So that if for many years the American farmhouse is not so well built as it might be, the farm not so well worked, rural life in America not so attractive as it might be, the farmer's wife burdened with a little more labor than she might otherwise have, and if she grows old earlier than she might otherwise, it will be in part because we are paying our share of the war indemnities and the war costs.

But this scarcity of capital operates in another way. One of the most promising fields for American enterprise is, of course, in the undeveloped lands to the south of us, but in the development of those lands we have looked and must look for the co-operation of European capital. Millions of French and British money have poured into South America, building docks and railroads and opening up the country, and that development of South America has been to our advantage because quite frequently these enterprises were under the actual management of Americans, using to the common advantage the savings of the thrifty Frenchman and the capital of the wealthy Englishman.

For, of course, as between the older and the newer worlds there has gone on this very beneficent division of labor: the Old World having developed its soil, built its cities, made its roads, has more capital available for outside employment than have the population of newer countries that have so much of this work before them. And now this possibility of fruitful co-operation is, for the time being, and it may be for many years, suspended. I say nothing of the loss of markets in the older countries which will be occasioned by sheer loss of population and the lower standard of living. That is one of the more obvious but not perhaps the most important of the ways in which the war affects us commercially.
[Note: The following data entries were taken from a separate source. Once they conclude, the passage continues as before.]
Simulation summary

| Compound | Symmetry | Theory | Result |
|---|---|---|---|
| HfTaV2Si4 | Pmmm | PET-MAD-S 1.6 (machine-learned potential) | volume 14.7 Å³ per atom |
| sinoite (disilicon dinitride oxide) | - | LDA | calculated band gap 4.76 eV |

Computed values

Mo2O3 (R-3c) by r2SCAN+U, quasi-harmonic to first order -> mean linear thermal expansion at 300 K by r2SCAN+U 3.4 10⁻⁶/K, mean linear thermal expansion from 300 to 1000 K by r2SCAN+U 4.6 10⁻⁶/K, mean Grüneisen parameter at 300 K by r2SCAN+U 0.74, thermal pressure coefficient at 300 K by r2SCAN+U 1.95 MPa/K
A-site-ordered perovskite LaCu<sub>3</sub>Cr<sub>4</sub>O<sub>12</sub> by r2SCAN+U, quasi-harmonic to first order -> mean linear thermal expansion at 300 K by r2SCAN+U 6.0 10⁻⁶/K, mean linear thermal expansion from 300 to 1000 K by r2SCAN+U 7.6 10⁻⁶/K, mean Grüneisen parameter at 300 K by r2SCAN+U 1.24, thermal pressure coefficient at 300 K by r2SCAN+U 3.88 MPa/K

Computed values

tetragonal Fr2PdBr4 in P4/mmm / r²SCAN+rVV10 / net magnetic moment 0.00 μB/atom
rhombohedral Cd4GaSbTe4 in R3m / r²SCAN+D3 / net magnetic moment 0.00 μB/atom
triclinic Li2Hf3O7 in P-1 / HSE06 / calculated band gap 6.30 eV
MgSO4·5H2O in P-1 / G0W0@r²SCAN / least direct gap by G0W0 from r2SCAN 9.46 eV / excess of the least direct gap over the band gap by G0W0 from r2SCAN 0.07 eV
orthorhombic Lu2O2Te in Pnma, NM calculation / r2SCAN / calculated least direct gap 2.41 eV
monoclinic nickel(III) fluoride in C2/m / r²SCAN+U / largest atomic moment 1.63 μB / magnetisation 0.19 T / lead of parallel spins over the best other order 7 meV per magnetic atom
KDy2NiO5 in C2/m / r²SCAN+U (remark: 4f levels left out) / calculated band gap 0.14 eV
orthorhombic CsCoO2 in P212121 / r²SCAN+U / largest atomic moment 2.68 μB / magnetisation 0.00 T / lead of parallel spins over the best other order -254 meV per magnetic atom; vs experiment: CsCoO2 (Cmce): ordered moment 2.628 μB (for Co, 300 K, neutron powder diffraction)
orthorhombic SrZnB2O5 in Ima2 / PBE / density 3.85 g/cm³ / energy above competing phases 74 meV/atom / cohesive energy 5.78 eV/atom
Cs3Li3As2 in P-62m / r2SCAN / net magnetic moment 0.00 μB/atom
antiperovskite Na3OCl / HSE06 / formation energy -1.50 eV/atom
spinel CoV2O4, double counting: fixed, kelvin: 600 / PBEsol+DMFT at 600 K with a fixed double counting / magnetic ions' share of the states at the poorer edge of the gap by DMFT, taken as 0 if there is no gap or a wide band sets it 0.0 %
rhombohedral NaLi2Pt2Zn3 in R3m / r2SCAN / formation energy -0.47 eV/atom
orthorhombic La4Mg2PdZn3 in Immm / r2SCAN / volume 26.4 Å³/atom
monoclinic TlCdO2Cl in C2/m / HSE06 / calculated least direct gap 0.95 eV / density 6.90 g/cm³ / energy above competing phases 117 meV/atom
hexagonal dirubidium peroxide in P62 / r2SCAN / formation energy -1.08 eV/atom; vs experiment: Rb2O2 (Immm): formation enthalpy -472 kJ/mol, or -1.223 eV/atom (298 K)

Speaking purely in terms of commercial advantage—and these, I know, do not tell the whole story (I am not for a moment pretending they do)—the losses that we shall suffer through this war are probably very much more considerable than those we should suffer by the loss of the Philippines in the event, say, of their being seized by some hostile power; and we suffer these losses, although not a single foreign soldier lands upon our soil. It is literally and precisely true to say that there is not one person from Hudson Bay to Cape Horn that will not be affected in some degree by what is now going on in Europe. And it is at least conceivable that our children and children's children will feel its effects more deeply still.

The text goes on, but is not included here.